Hunting Wife
Well-known member
The devil, as always, is in the details. In plenty of places there have been positive gains for hunters. But at this point a lot of the low-hanging fruit with regards to opening up actual opportunities has already been plucked. Now there’s increasing pressure to continue “opening acres“ in ways that don’t make much sense. Tiny parcels, areas that don’t hold large game populations, opening specific refuges for hunting species that don’t actually occur on the Refuge. On paper, looks great. In reality, on some of these very little additional opportunity is really being provided. Take for example Hart Mountain in Oregon, proposed opening 18,000+ acres for waterfowl hunting. Except it’s mostly desert. There are several large lakes to the west, and one of those has a shoreline right along the Refuge boundary. So now you could access that shoreline, but there is nowhere near 18,000 acres of additional opportunity being provided. Don’t get me wrong...wherever opportunity can reasonably be provided, it should be considered. But touting acres opened for “opportunities” that actually don’t, and never have existed is kind of disingenuous.

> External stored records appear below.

crystal & method & remark & total dielectric constant (electronic + ionic) \\
\hline
amorphous germanium hafnium titanium bismuth oxide (Hf/(Ge+Hf+Ti+Bi) = 0.13, Ti/(Ge+Hf+Ti+Bi) = 0.08, Bi/(Ge+Hf+Ti+Bi) = 0.05) & ML-r²SCAN & a learned potential made the glass & 8.3 \\
amorphous Zn73Sc27 oxide & ML-r²SCAN & a learned potential made the glass & 14.9 \\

Output of a DFT surrogate for known or invented materials

Compound & Space group & Theory & Optical anisotropy Δn (589 nm) \\
\hline
orthorhombic ScCs$_2$AtBr$_5$ & #42 & ML-r2SCAN+rVV10 shifted to the HSE06 gap & 0.37 \\
monoclinic C$_2$H$_9$BKN & #14 & ML-r2SCAN+rVV10 shifted to the HSE06 gap & 0.0233 \\
C15H18INO & P-1 & ML-r2SCAN+rVV10 shifted to the HSE06 gap & 0.31 \\
monoclinic Nb$_4$Bi$_5$RbO$_{18}$ & #8 & ML-r2SCAN shifted to the HSE06 gap with spin–orbit coupling & 0.066 \\
rhombohedral BiNaO$_2$ & #166 & ML-r2SCAN+rVV10 shifted to the HSE06 gap & 0.28 \\
rhombohedral FrPTe$_2$ & #166 & ML-r2SCAN+rVV10 shifted to the HSE06 gap & 1.32 \\
orthorhombic Bi$_2$AlLiCs$_2$ & #72 & ML-r2SCAN shifted to the HSE06 gap with spin–orbit coupling & 0.48 \\
Fr$_{2}$SrBr$_{2}$H$_{2}$ & P$\bar{3}$, No. 147 & ML-r2SCAN shifted to the HSE06 gap with spin–orbit coupling & 0.0142 \\
orthorhombic Sc$_3$CsS$_5$ & #62 & ML-r2SCAN+rVV10 shifted to the HSE06 gap & 0.119 \\
monoclinic NpMgK$_2$Se$_4$ & #10 & ML-r2SCAN+rVV10 shifted to the HSE06 gap & 0.34 \\
CaSnSi2O7 & C2 & ML-r2SCAN shifted to the HSE06 gap & 0.0247 \\
Y3Ga5S12 & P21/m & ML-r2SCAN shifted to the HSE06 gap & 0.063 \\
triclinic Ag$_8$Th$_4$Rb$_7$KTe$_{16}$ & #2 & ML-r2SCAN+rVV10 shifted to the HSE06 gap & 0.26 \\
monoclinic MoAlO$_4$F & #12 & ML-r2SCAN shifted to the HSE06 gap & 0.057 \\
BaDy2Zr2Se5S3 & Cc & ML-r2SCAN+rVV10 shifted to the HSE06 gap & 0.247 \\
orthorhombic NiCu$_2$SeO$_6$ & #24 & ML-r2SCAN+U shifted to the HSE06 gap & 0.129 \\
rhombohedral SrNaF$_3$ & #161 & ML-r2SCAN shifted to the HSE06 gap & 0.0042 \\
Li4AlInAg2As4 & C2/c & ML-r2SCAN+rVV10 shifted to the HSE06 gap & 0.28 \\
monoclinic Y$_3$AcH$_8$Br$_4$O$_8$ & #11 & ML-r2SCAN shifted to the HSE06 gap & 0.034 \\
triclinic C$_8$H$_{14}$AgNO$_5$S & #2 & ML-r2SCAN+rVV10 shifted to the HSE06 gap & 0.196 \\
monoclinic germanium disulfide (GeS$_2$) & #14 & ML-r2SCAN+rVV10 shifted to the HSE06 gap & 0.101 \\
monoclinic Mg$_2$LiKSi$_4$O$_{10}$F$_2$ & #14 & ML-r2SCAN+rVV10 shifted to the HSE06 gap & 0.0135 \\
monoclinic RuTlI$_6$ & #5 & ML-r2SCAN+rVV10 shifted to the HSE06 gap & 0.64 \\
triclinic Sr$_3$Ge$_6$O$_9$N$_4$ & #1 & ML-r2SCAN shifted to the HSE06 gap & 0.036 \\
Crystal, Theory, Remark, Result
Mg0.125Zn0.875O/Mg0.125Cd0.125Zn0.75O on In0.3125Al0.6875N(0001), ML-HSE06+SOC, this method failed a lab check, valence band discontinuity ΔE_v (positive if higher in Mg0.125Zn0.875O) -0.05 eV
In0.375Al0.4375Ga0.1875As/In0.125Al0.875As on GaAs(001), ML-HSE06+SOC, this method failed a lab check, valence band discontinuity ΔE_v (positive if higher in In0.375Al0.4375Ga0.1875As) 0.32 eV
"interface of Al0.9375Ga0.0625As0.5625P0.4375 with AlxGa1−xSb (x = 0.5625), pseudomorphic on GaAs(001)", ML-HSE06+SOC, this method failed a lab check, valence band discontinuity ΔE_v (positive if higher in Al0.9375Ga0.0625As0.5625P0.4375) -1.59 eV
"interface of CdxMg1−xTe (x = 0.5625) with MgTe, pseudomorphic on CdTe(001)", ML-HSE06+SOC, this method failed a lab check, valence band discontinuity ΔE_v (positive if higher in Cd0.5625Mg0.4375Te) 0.38 eV
"interface of MgTe with CdSe1−xTex (x = 0.4375), pseudomorphic on CdTe(001)", ML-HSE06+SOC, this method failed a lab check, valence band discontinuity ΔE_v (positive if higher in MgTe) -0.42 eV
"interface of AlAs0.125P0.375Sb0.5 with InxAl1−xP (x = 0.9375), pseudomorphic on InP(001)", ML-HSE06+SOC, this method failed a lab check, valence band discontinuity ΔE_v (positive if higher in AlAs0.125P0.375Sb0.5) 0.39 eV
Ge/In0.5Al0.5As on In0.0625Ga0.9375As(001), ML-HSE06+SOC, this method failed a lab check, valence band discontinuity ΔE_v (positive if higher in Ge) 0.71 eV
"interface of MgxZn1−xO (x = 0.25) with Mg0.1875Cd0.1875Zn0.625O, pseudomorphic on In0.25Ga0.75N(0001)", ML-HSE06+SOC, this method failed a lab check, valence band discontinuity ΔE_v (positive if higher in Mg0.25Zn0.75O) -0.08 eV
"interface of In0.1875Al0.0625Ga0.75Sb with AlxGa1−xSb (x = 0.1875), pseudomorphic on GaSb(001)", ML-HSE06+SOC, this method failed a lab check, valence band discontinuity ΔE_v (positive if higher in In0.1875Al0.0625Ga0.75Sb) 0.12 eV
GaSb/In0.5625Ga0.4375As on InP(001), ML-HSE06+SOC, this method failed a lab check, valence band discontinuity ΔE_v (positive if higher in GaSb) 0.83 eV
"interface of GaAs with InxAl1−xP (x = 0.5625), pseudomorphic on InP(001)", ML-HSE06+SOC, this method failed a lab check, valence band discontinuity ΔE_v (positive if higher in GaAs) 0.70 eV
"interface of In0.625Ga0.375As0.9375Sb0.0625 with In0.625Al0.375As0.8125P0.1875, pseudomorphic on InP(001)", ML-HSE06+SOC, this method failed a lab check, valence band discontinuity ΔE_v (positive if higher in In0.625Ga0.375As0.9375Sb0.0625) 0.38 eV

Machine-learning estimates for known or invented materials (not calculations).

1. RbAs4O6I [P21/c], at 300 K: ML-r²SCAN isotopically pure κ_ph 1.23 W m⁻¹ K⁻¹
2. GeTa2O6 [Cc], at 300 K: ML-r²SCAN isotopically pure κ_ph 5.7 W m⁻¹ K⁻¹
3. Sr2La2BiAs2O13 [C2]: ML-r²SCAN Tr(κ_L)/3 of the isotopically pure material at 300 K (BTE, r2SCAN functional) 1.63 W m⁻¹ K⁻¹
4. HgZnTe2 [P-4m2]: ML-r2SCAN+rVV10 Tr(κ_L)/3 of the isotopically pure material at 300 K (BTE, r2SCAN functional) 1.45 W m⁻¹ K⁻¹
5. Sr2BAs2Cl [Pnma], at 300 K: ML-r²SCAN isotopically pure κ_ph 1.89 W m⁻¹ K⁻¹
6. Al2MnO4(AsO4) [I-4m2], at 300 K: ML-r2SCAN+U isotopically pure κ_ph 8.6 W m⁻¹ K⁻¹
7. PbZn31S32 [C2221]: ML-r²SCAN Tr(κ_L)/3 of the isotopically pure material at 300 K (BTE, r2SCAN functional) 7.9 W m⁻¹ K⁻¹
8. Fe5Ag3Ge5Rh2O20 [P-1], at 300 K: ML-r2SCAN+U isotopically pure κ_ph 2.88 W m⁻¹ K⁻¹
9. CdZn3Te4 [Pmn21], at 300 K: ML-r2SCAN+rVV10 isotopically pure κ_ph 6.7 W m⁻¹ K⁻¹
10. MnBS2 [P21], at 300 K: ML-r²SCAN isotopically pure κ_ph 5.0 W m⁻¹ K⁻¹
11. Ba10Na7AlP10 [P-62m], at 300 K: ML-r2SCAN+rVV10 isotopically pure κ_ph 1.32 W m⁻¹ K⁻¹
12. Ba6Sr2LiTaS10 [P1], at 300 K: ML-r2SCAN+rVV10 isotopically pure κ_ph 1.62 W m⁻¹ K⁻¹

Q: What does ML-DFT-HSE06 give for the (010) surface of sodium lithium ruthenium fluoride (NaLiRuF6) (space group C2/c) (from the bulk band edges)?
A: The ionization potential is 7.60 eV.

Q: What does ML-DFT-r2SCAN give for amorphous Si62Pt38 oxynitride with 33% N (remark: a learned potential made the glass)?
A: The estimated gap with tail states is 2.16 eV.

Q: What does ML-r²SCAN+rVV10 give for P4/nmm LaOCl(001) on Pm-3m SrTiO3(110) (remark: this method failed a lab check)?
A: The work of separation is 0.73 J/m².

Task: estimate the ML-HSE06 with spin–orbit coupling result for Al0.3125Ga0.6875N/In0.25Al0.75N on AlN(10−10) (remark: this method failed a lab check).
Answer: hole barrier from the first layer into the second -0.10 eV

Q: What does ML-DFT-r2SCAN give for Sr in dilute solid solution in Al (aluminum) (space group Fm-3m)?
A: The heat of solution from its element is 1.71 eV.

Q: What does ML-DFT-r2SCAN give for a-SiO2/(Lu,Ce)O_x/a-HfO2 (Lu:Ce = 75:25 in the interlayer) (remark: a learned potential made the glass; this method failed a lab check; the HfO2 is largely crystalline)?
A: The threshold shift is -0.321 V.

Task: estimate the ML-r²SCAN+rVV10 result for melt-quenched amorphous B0.42Te0.4W0.18O1.97 (remark: a learned potential made the glass).
Answer: Young's modulus 44.7 GPa

Task: estimate the ML-DFT-r2SCAN result for triclinic silver dimolybdate (remark: without LO-TO splitting).
Answer: highest zone-center phonon frequency 921 cm⁻¹

Q: What does ML-r²SCAN+rVV10 give for a neutral O vacancy defect in gallium zirconium oxide (Ga3ZrO6) (space group C2/m) (O-rich)?
A: The formation energy is 4.18 eV.

Task: estimate the ML-r²SCAN+D4 result for PrAsI (space group P4/nmm).
Answer: bulk modulus 29.2 GPa

Q: What does ML-r²SCAN+rVV10 give for Cd2Si3SbTe10 (space group Cmce)?
A: The formation energy is -0.14 eV per atom.

Q: What does ML-r²SCAN+rVV10 give for a graphite contact to 1L-ZrS3?
A: The unrelaxed work of separation is 0.32 J/m².

Task: estimate the ML-DFT-r2SCAN result for phenakite-type beryllium phosphorus nitride.
Answer: hole mass 1.30 m_e

Q: What does ML-DFT-r2SCAN give for the (10-10) surface of rhodium tin arsenide (Rh3Sn2As) (space group P-62m)?
A: The surface energy is 1.36 J/m².

Q: What does ML-DFT-HSE06 give for SrZrO2S (space group P4mm)?
A: The estimated band gap is 4.02 eV.

Task: estimate the ML-DFT-r2SCAN result for K4In3AlP4 (space group Pm).
Answer: bulk modulus 29.5 GPa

1. Y2TiPt3Ga4 in P-4m2, tetragonal: ML-DFT-r2SCAN rms Fermi velocity 4.3 ×10⁵ m/s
LaMg2Ge (space group P4/mmm) was studied in ML-LDA, where its bulk modulus B equals 57 GPa.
GaP0.4375Sb0.5625/In0.3125Al0.6875As0.125P0.875 on GaAs(001); ML-HSE06 + spin-orbit coupling (remark: this method failed a lab check); hole barrier from the first layer into the second: 1.3 eV
LuB2 on Ge(111); ML-r2SCAN with HSE06 band edges (remark: this method failed a lab check); electron barrier: 0.4 eV
orthorhombic MnO4Sr3 in Cmmm, No. 65; ML-r2SCAN; predicted band gap: 2.4 eV
monoclinic BeHgTe2 in Cm, No. 8; ML-r2SCAN and r2SCAN+rVV10; static dielectric constant: 14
Compound; Space group; Case; Theory; Defect formation energy E_form of a closely spaced antisite pair [eV]
Pb2AlNbO6; No. 225; paired Al-on-Nb and Nb-on-Al antisites, charge: 0; ML-r2SCAN; 0.7
Be2P2Se6; No. 148; paired P-on-Se and Se-on-P antisites, charge: 0; ML-r2SCAN+rVV10; 2.8
CeNiBi; No. 216; paired Bi-on-Ce and Ce-on-Bi antisites, charge: 0; ML-r2SCAN+rVV10; 4.9
MgIn4P4Te; No. 156; paired Te-on-In and In-on-Te antisites, charge: 0; ML-r2SCAN+rVV10; 3.5
P9H17NO6; P21; N and O on each other's sites, charge: 0; ML-r2SCAN+rVV10; 0.4
Pd6Zn5; No. 11; paired Pd-on-Zn and Zn-on-Pd antisites, charge: 0; ML-r2SCAN; 0.8
spinel Ni2GeO4; -; paired Ni-on-Ge and Ge-on-Ni antisites, charge: 0; ML-r2SCAN+U; 2.9
Na2PbS2; No. 147; paired Na-on-Pb and Pb-on-Na antisites, charge: 0; ML-r2SCAN; 0.5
# Approximate values from a learned model for possibly hypothetical materials (not first-principles results)

When monoclinic Rb2FeN2 (space group Pc) is calculated with ML-r2SCAN+rVV10, the predicted min. direct gap is 0.85 eV.

We ran ML-DFT-HSE06 on rhombohedral barium orthoborate (space group R-3c) and found that its predicted min. direct gap is 5.85 eV.

We ran ML-DFT-HSE06 on monoclinic As8H6CuN3 (space group P21/c) and found that its predicted min. direct gap is 1.84 eV.

We ran ML-DFT-HSE06 on triclinic Gd4Nb3TiO12 (space group P-1) and found that its predicted min. direct gap is 1.32 eV.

Plus refuges were created as just that...refuges. All acres should not be open to all activities, particularly on some of the smaller refuges. Defeats the purpose of the Refuge and sometimes conflicts with the establishing legislation. I fear that will get lost as the pressure to keep opening acres continues to ratchet up.
Plus refuges were created as just that...refuges. All acres should not be open to all activities, particularly on some of the smaller refuges. Defeats the purpose of the Refuge and sometimes conflicts with the establishing legislation. I fear that will get lost as the pressure to keep opening acres continues to ratchet up.